One of those stations is Renda’s WJGO(FM), for which Kevin Trueblood is a contract engineer.
Trueblood said even before the hurricane overtook the site, WJGO had already lost their Harris HPX transmitter to a disastrous fire at the site just a few weeks prior. “All of their equipment was a total loss,” he said.
By the time WJGO came up with another transmitter and installed it on the opposite side of the room where the fire hadn’t reached, another disaster shook the station.
“We literally just got that site back on the air and then three weeks later the hurricane put it under water,” said Trueblood.
He said, at present, WJGO is still off the air, looking to locate its transmitter site elsewhere.
Earlier this week, Radio World spoke with Beasley Media’s Mike Cooney about the same fire. Beasley normally operated its local stations from the American Tower site. Beasley had relocated from there after the fire caused $800,000 in damage.
So, as Hurricane Ian rolled through with its fierce wind and rain, Beasley’s operations were relatively safe — just 10 miles away at its aux site in Estero — while the American Tower site was completely flooded.
“I give a lot of credit to Mike,” said Trueblood, “because the two stations they lost in the fire, they’ve been operating from the Estero studio ever since without skipping a beat.”
Trueblood himself rode out the storm at the WGCU(FM) studios — also based in Estero — where he is associate general manager of technology and operations. He said the NPR affiliate never lost power nor did it report any damage to its facilities. The transmitter site was running on generator power until Oct. 4, but “besides that we were in really good shape,” he said.
Trueblood said Hurricane Ian highlighted the need for every station to have a disaster recovery plan — something Beasley Media and WGCU were not lacking.
“At WGCU, my full-time job, we had the local Scripps Fox affiliate move into our studios due to safety concerns at theirs in Cape Coral,” said Trueblood. “It was a planned and rehearsed move that had bumps at first.”
“Bumps” like cramped spaces, limited air-conditioning and no running water. “It was uncomfortable, but we pulled through.”
He said Scripps puts a big emphasis at the corporate level on having a strong disaster recovery plan in each market.
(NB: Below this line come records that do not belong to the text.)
- takedaite (Ca₃(BO₃)₂), temperature: 300: HSE06 lattice thermal conductivity in its best direction at 300 K by the Boltzmann equation in HSE06 1.74 W/(m K), mean lattice thermal conductivity with one isotope of each element at 300 K by the Boltzmann equation in HSE06 1.81 W/(m K), share of the heat-carrying phonons' scattering that is by four-phonon collisions at 300 K by the Boltzmann equation in HSE06 25.0 %, free path beyond which half of the heat is carried at 300 K by the Boltzmann equation in HSE06 1.1 nm, lattice thermal conductivity along a at 300 K by the Boltzmann equation in HSE06 1.74 W/(m K), lattice thermal conductivity along b at 300 K by the Boltzmann equation in HSE06 1.74 W/(m K)
- tetragonal Zn₄O₃Te [#121]: an optimally tuned hybrid with spin-orbit coupling calculated band gap 1.79 eV
- orthorhombic Al₈SiO₁₄ [#26]: Boltzmann equation in r²SCAN share of the lattice thermal conductivity that is tunnelling between modes at 300 K by the Boltzmann equation in r2SCAN 4.00 %, mean width of the phonons, as a share of their frequency, at 300 K by the Boltzmann equation in r2SCAN 0.90 %
- rock-salt HgPo: HSE06 density 11.25 g/cm³, energy above competing phases 155 meV/atom; vs experimental value: density = 11.1 g/cm³ (halite type)
- Cd5OS4 [I-4]: r²SCAN+rVV10 largest coupling of a longitudinal thickness vibration 3.0 %, largest longitudinal piezoelectric strain coefficient 10.6 pC/N, largest longitudinal piezoelectric stress coefficient 0.52 C/m², largest transverse coefficient e31,f of a clamped film 0.54 C/m², largest longitudinal piezoelectric voltage coefficient 113.1 mV m/N, largest harvesting figure e31,f²/ε 3.3 GPa
- tetragonal BiAl₂S₄ (bismuth aluminum sulfide) [#126]: Boltzmann equation in the hybrid HSE06 share of the lattice thermal conductivity that is tunnelling between modes at 300 K by the Boltzmann equation in HSE06 5.68 %, ratio of the best direction's lattice thermal conductivity to the worst's at 300 K by the Boltzmann equation in HSE06 1.97, lattice thermal conductivity in its worst direction at 300 K by the Boltzmann equation in HSE06 3.78 W/(m K), mean width of the phonons, as a share of their frequency, at 300 K by the Boltzmann equation in HSE06 1.85 %, mean lattice thermal conductivity at 300 K by the Boltzmann equation in HSE06 4.99 W/(m K), mean lattice thermal conductivity in HSE06 at 300 K in grains of 20 nm 1.78 W/(m K)
- orthorhombic SrAl₂S₄ (strontium aluminum sulfide) [#70]: r²SCANh, of the electrons alone, at long wavelengths birefringence 0.106, refractive index 2.038
- orthorhombic ZnGeO₃ [#62]: r²SCAN+rVV10 bulk modulus 238 GPa
- KNd2NbO6 [C2/m]: HSE06 lattice thermal conductivity in its best direction at 300 K by the Boltzmann equation in HSE06 4.33 W/(m K)
- CuSnIrS4 [P4122]: r²SCAN+rVV10 net magnetic moment 0.00 μB/atom
- BaIn4Se7 [Pmn21]: r²SCAN+rVV10 formation energy -0.98 eV/atom
- AgCuInGaTe4 [I-4]: r2SCAN density 5.90 g/cm³, energy above competing phases 6 meV/atom, cohesive energy 2.99 eV/atom
- Bi3ScSe6 [P21/m], temperature: 300, bands: hse06, doping: 19: Boltzmann transport with scattering in proportion to the density of states (r²SCAN's bands fitted to HSE06's, with spin-orbit coupling) Seebeck coefficient with 10¹⁹ electrons per cm³ at 300 K, with scattering in proportion to the density of states -173 μV/K, Seebeck coefficient with 10¹⁹ holes per cm³ at 300 K, with scattering in proportion to the density of states 237 μV/K
- cubic Al₅Se₈ (aluminum selenide) [#216]: r²SCAN+rVV10 volume 21.6 Å³/atom
- L12 MnNi3 [Pm-3m]: r2SCAN density 8.59 g/cm³, energy above competing phases -33 meV/atom, cohesive energy 4.50 eV/atom, states at Fermi level 0.44 per eV per atom
- tetragonal MgGa₂SnN₄ (magnesium gallium tin nitride) [#121]: r²SCAN+rVV10 bulk modulus 166 GPa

DFT results

Al5Co2Ta (I4/mmm) by RPA@r2SCAN -> formation enthalpy -0.41 eV per atom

{"compound": "Y2Ni3AgGe4", "space_group": "P-4m2, #115", "method": "DFT (r2SCAN)", "mean Bader atomic volume of yttrium [Å3]": 15.3, "mean Bader atomic volume of nickel [Å3]": 14.8, "mean Bader atomic volume of silver [Å3]": 18.6, "mean Bader atomic volume of germanium [Å3]": 18.2}
{"compound": "BaMgSi", "space_group": "P4/nmm", "method": "DFT (r2SCAN)", "mean Bader atomic volume of barium [Å3]": 31.1, "mean Bader atomic volume of magnesium [Å3]": 7.5, "mean Bader atomic volume of silicon [Å3]": 46.5}
{"compound": "Tl3OAt", "space_group": "P63/mmc, #194", "method": "r²SCAN+rVV10", "mean Bader atomic volume of thallium [Å3]": 29.0, "mean Bader atomic volume of oxygen [Å3]": 13.5, "mean Bader atomic volume of astatine [Å3]": 45.4}
{"compound": "Ag6AuZn5", "space_group": "Immm, #71", "method": "DFT (r2SCAN)", "mean Bader atomic volume of silver [Å3]": 17.4, "mean Bader atomic volume of gold [Å3]": 20.2, "mean Bader atomic volume of zinc [Å3]": 13.2}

He said WGCU and Scripps had that joint agreement for four years before using it for the first time during Ian.
In the days following Ian, Trueblood said an inconsistent fuel supply and limited access to transmitter sites/studios due to flooding still hinder Florida broadcasters in their recovery efforts.
However, throughout it all, he says he couldn’t be prouder of the radio broadcasters in the area — and the radio medium as a whole — for their extensive coverage before, throughout and after the storm.
When cellphones didn’t work and internet was down, he said radio served as a “literal lifeline to people in a time of crisis.”
“More than anything, when there’s disasters like this, there’s just a common spirit between broadcasters,” said Trueblood. “The competition lines are eliminated. You have competing stations that will come together, because in a time like this, you’re serving the public interest. We’re all in the same boat.”